The decision leaves investors little choice but to vote against directors “to express their discontent over corporate behaviour that threatens their portfolios and the financial system at large”, said Majority Action

The Interfaith Center on Corporate Responsibility (ICCR), a coalition of faith investors, said that the SEC had wrongly assumed that “shareholder proposals are simply a burden to companies with no benefits for companies…when there is 50 years of evidence to the contrary”. Shareholder engagement is a crucial ‘early warning system’ for companies to identify emerging risks, said the ICCR.  

The body cautioned that the new rules would curtail a number of ongoing resolutions addressing “systemic racism” at Tyson Foods, Facebook and Alphabet.
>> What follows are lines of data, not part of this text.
compound  functional  remark  work of adhesion W_ad for rigid separation [J/m^2]
Re3Hf/a-Al2O3 stack, interfacial oxygen 4.5 nm⁻²  ML-r2SCAN  a learned potential made the glass  2.8
CrHf/a-HfO2 stack  ML-r2SCAN  a learned potential made the glass  3.7
crystalline copper/a-SiO2 stack  ML-r2SCAN  a learned potential made the glass  0.2
OsBa on amorphous HfO2  ML-r2SCAN  a learned potential made the glass  2.1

Values estimated by a neural network for materials that may not exist

When the TcSn–a-ZrO₂ interface is calculated with ML-r2SCAN (remark: a learned potential made the glass), the rigid work of separation is 0.4 J/m^2.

| Formula | Symmetry | Theory | Cohesion energy [eV per atom] |
|---|---|---|---|
| NaRb3Ti2O6 | C2/m | ML-r²SCAN | 5.06 |
| LaAlCdRhW | P1 | ML-r²SCAN | 4.80 |
| Ca2NiPtN | P4/mmm | ML-r²SCAN | 4.60 |
| HfZrO2S2 | P2_1 | ML-r2SCAN+rVV10 | 6.98 |
| Ho3Se2S2 | C2/m | ML-r²SCAN | 5.65 |
| K2AgCu | Cmcm | ML-r2SCAN+rVV10 | 2.16 |
| Cs2Pd2UTe4 | C2/m | ML-r2SCAN+rVV10 | 3.91 |
| MnAl2Te3Se | Pmm2 | ML-r2SCAN+rVV10 | 3.64 |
Machine-learning estimates for real and hypothetical materials (not calculations):

crystal & symmetry & system & functional & surface energy [J/m2] \\
\hline
Ta2BN & P4/mmm & (001) surface & ML-r2SCAN & 1.64 \\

# ML estimates for real and hypothetical materials (not first-principles results)

ML-r2SCAN+rVV10 with HSE06 band edges run on P4/mcc TaTe4(110) on F-43m CdSe(100) (remark: this method failed a lab check) finished: electron barrier height = 0.24 eV
ML-r2SCAN+rVV10 with HSE06 band edges run on PtSn(10-11) (P6_3/mmc) on top of InSb(110) (F-43m) (remark: this method failed a lab check) finished: electron barrier height = -0.15 eV
ML-r2SCAN+rVV10 with HSE06 band edges run on P63/mmc V2AlC(0001) on Fm-3m Li3Sb(100) (remark: this method failed a lab check) finished: electron barrier height = 0.12 eV
ML-r2SCAN+rVV10 with HSE06 band edges run on Pm-3m YMg(100) on P-4m2 AlInAs2(100) [zincblende (110)] (remark: this method failed a lab check) finished: electron barrier height = 0.56 eV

ML-r2SCAN+rVV10 predicts that Cs3Sc2Nb3O12 (P4/mbm, tetragonal) has a shear modulus μ of 53 GPa.
ML-r2SCAN+rVV10 predicts that Na2Dy2SnBi4S11 (Pnma) has a shear modulus μ of 25.8 GPa.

Sustainability-focused boutique Arjuna Capital echoed the point, saying that the decision would shut down “a shareholder resolution process that is now open as a means to address real issues of genuine concern to Black Americans”. According to Natasha Lamb, a Managing Partner at Arjuna, it is “typical for first-time shareholder resolutions to get relatively low vote percentages early on, and then a consensus of support emerges over time”. She estimated that the new rules would reduce the number of shareholder proposals at annual meetings by 37%.

Many responses singled out regulators for bowing to “an intense, multi-year lobbying campaign” by trade associations such as the Business Roundtable and the National Association of Manufacturers.

Amy Borrus, the Executive Director of US corporate governance body the Council of Institutional Investors (CII), said: “The result will be fewer shareholder proposals – and that is precisely the goal of the business lobby that pressed the SEC to make these changes.

“Simply put, CEOs and corporate directors do not like being second-guessed by shareholders on environmental, social and governance matters.”

According to the CII, applying the new rules retroactively to the previous decade would have significantly reduced the number of proposals for independent directors and, political and lobbying disclosures by companies. 

In a statement, US investor campaign body Majority Action, said that the decision had left investors little choice but to vote against directors “to express their discontent over corporate behaviour that threatens their portfolios and the financial system at large”.

The body said: “Though the SEC has undermined the shareholder resolution mechanism, these draconian new rules will not succeed in silencing long-term investors.”

US shareholders may soon face additional restrictions in the proxy voting process, separate to those introduced by the SEC. The US Department of Labour is currently considering proposals which could prevent regulated pensions funds from voting on sustainability-focused shareholder proposals.